• Directions for this task:
Using the text about why people become unhappy with their partners, please explain in one to three sentences why, when choosing a friend to hang out with, we would not pick someone totally opposite of us.

Why do people become unhappy with their partners?

Why do people become unhappy with their partners?  That was a search term I found on my site.  There are so many reasons.  I will not address the obvious such as abuse or drug/alcohol involvement.   I have thoughts on the more common reasons that people become unhappy with their partners.

Married to young – Many times we become unhappy with our partners because we married to young. When we are young we have this fantasy of what marriage is going to be like.  We base it on our dating experience. If we are having sex with our partner, this often clouds are true feelings for our partner. There have been studies done that show that a chemical are released in our brain when we have sex and it makes us feel closer to who we are with.  So we are having sex and we are having all these feelings and we get married without a single thought about just how serious the commitment we made is. We were kids.  We did not think in terms of 30 years down the road.  Once the passion for sex wares off, we then have to see if we connect with our partners. Do they understand us?  Do we understand them?  Do we have the same interests, do we like to do the same things, and do we like the same types of subjects to talk about?  Often the answer is no.

If we were choosing a friend to hang out with, we would choose a friend that was similar to us in interests and activities so we could do fun things together.  We would not choose a friend that is totally opposite of us.  We would have no one to do things with.  It is the same in our marriage.  We find that we did not consider those things before marriage.  We were either in love with the idea of being married or the sex clouded our judgment.  Either way, we did not make a wise choice for the future, because we did not pick someone with similar interests and desires.

We don’t talk and we grow apart – Our lives and how we see things are constantly evolving. What we thought was right and good 5 years ago may seem wrong and foolish to us now. What was important to us then is now not important and other things have taken their place. Those things are important to us now.  We do not set aside time from the begging of the marriage to sit and talk about our relationship with our spouse, about what is going on with them, or what they are experiencing. The best piece of advice I ever heard was at my own wedding.  The priest told us to be sure to take just ½ hour a day to sit and talk about our day and how we are feeling and the thoughts that we have and where we want to go.  Just ½ hour a day can help keep you on the same page.  Once the kids came, that never happened.

• Exercise data:
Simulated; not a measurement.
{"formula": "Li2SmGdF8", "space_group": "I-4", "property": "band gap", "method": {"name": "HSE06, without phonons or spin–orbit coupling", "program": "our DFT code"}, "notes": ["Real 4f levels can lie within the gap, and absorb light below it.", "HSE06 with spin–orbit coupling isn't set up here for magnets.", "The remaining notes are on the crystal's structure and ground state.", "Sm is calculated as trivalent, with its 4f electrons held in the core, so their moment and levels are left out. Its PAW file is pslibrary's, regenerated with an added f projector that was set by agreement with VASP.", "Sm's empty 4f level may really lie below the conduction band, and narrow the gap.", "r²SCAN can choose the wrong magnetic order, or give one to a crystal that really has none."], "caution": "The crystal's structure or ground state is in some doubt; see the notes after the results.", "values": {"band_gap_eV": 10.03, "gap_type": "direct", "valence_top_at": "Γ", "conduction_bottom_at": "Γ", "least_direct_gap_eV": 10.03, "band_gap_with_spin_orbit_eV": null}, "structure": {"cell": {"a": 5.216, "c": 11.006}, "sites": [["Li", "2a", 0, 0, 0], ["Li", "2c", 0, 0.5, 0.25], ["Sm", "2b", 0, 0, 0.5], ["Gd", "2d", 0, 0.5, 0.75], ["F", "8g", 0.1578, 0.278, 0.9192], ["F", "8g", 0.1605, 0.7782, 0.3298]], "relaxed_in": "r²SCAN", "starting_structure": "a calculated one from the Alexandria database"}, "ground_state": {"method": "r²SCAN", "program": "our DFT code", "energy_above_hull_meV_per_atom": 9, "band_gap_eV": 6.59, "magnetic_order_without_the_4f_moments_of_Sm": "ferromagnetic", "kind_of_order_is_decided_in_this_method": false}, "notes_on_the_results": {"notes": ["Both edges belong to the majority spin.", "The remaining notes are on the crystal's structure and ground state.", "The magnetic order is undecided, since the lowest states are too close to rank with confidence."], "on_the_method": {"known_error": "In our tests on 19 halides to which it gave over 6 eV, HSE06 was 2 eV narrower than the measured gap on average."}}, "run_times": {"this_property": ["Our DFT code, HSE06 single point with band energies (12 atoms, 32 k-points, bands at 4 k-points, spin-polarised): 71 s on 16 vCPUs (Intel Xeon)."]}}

• Solution to this exercise:
We would have no one to do things with if we chose a friend who is totally opposite of us. We would instead choose someone similar to us in interests and activities so that we could do fun things together.